I have gone through many literature but why most of them considered as zero on every boundary.
The velocity and stream function are related by $$ u = \psi_y, \qquad v = - \psi_x $$ This can be related to the vorticity $$ -\Delta \psi = \omega = v_y - u_x $$ On left and right, we have $(u,v)=(0,0)$ $$ \psi = const, \quad \psi_x = 0 $$ On bottom $(u,v) = (0,0)$ $$ \psi_y = 0, \qquad \psi = const $$ On top $(u,v)=(u_0,0)$ $$ \psi_y = u_0, \qquad \psi = const $$ You cannot enforce two boundary conditions. Let us use Dirichlet bc $$ \psi = const $$ on all boundaries. Since $\psi$ must be continuous (assuming $\omega$ in $L^2$ atleast), the constant must be same on all sides which you can set to zero.

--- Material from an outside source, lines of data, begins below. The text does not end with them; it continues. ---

Simulation summary

| Formula | Symmetry | Method | Result |
|---|---|---|---|
| Ba(OH)2·H2O | Pmc2_1 | r2SCAN+rVV10 | average Bader volume per Ba atom 23.7 Å^3; average Bader volume per O atom 16.1 Å^3; average Bader volume per H atom 1.9 Å^3 |
| Ca2Pt4CuSi3 | P-4m2 | r2SCAN | average Bader volume per Ca atom 12.8 Å^3; average Bader volume per Pt atom 24.5 Å^3; average Bader volume per Cu atom 12.8 Å^3; average Bader volume per Si atom 12.5 Å^3 |
| WMo3Te2S6 | P-6m2 | r2SCAN+rVV10 | average Bader volume per W atom 13.2 Å^3; average Bader volume per Mo atom 13.5 Å^3; average Bader volume per Te atom 26.4 Å^3; average Bader volume per S atom 21.7 Å^3 |
| half-Heusler TiRhSb | - | r2SCAN | average Bader volume per Ti atom 11.1 Å^3; average Bader volume per Rh atom 21.6 Å^3; average Bader volume per Sb atom 24.2 Å^3 |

For the streamline formulation the divergence equation for the velocity $\vec{v}=(u,v)^{T}$ $$\mathrm{div}\,\vec{v}=0$$ holds identically if $$ \vec{v} =(u,v)^{T}= \left( \frac{\partial \Psi}{\partial y},-\frac{\partial \Psi}{\partial x}\right)^{T}\tag{*}$$
For boundaries in which the velocity is $\vec{v}=\vec{0}$, it is easy to see from $(*)$ that $\Psi=constant$ and $\vec{n}\cdot\vec{\mathrm{grad}}\,\Psi=0$. Without any loss of generality you can set this constant to $0$.
On the other hand, on the top of the cavity in which $\vec{v}=(u_0,0)^{T}$ the streamline function $\Psi$ must fulfill: $$ \frac{\partial\Psi}{\partial y}=v_0\qquad \frac{\partial\Psi}{\partial x}=0 $$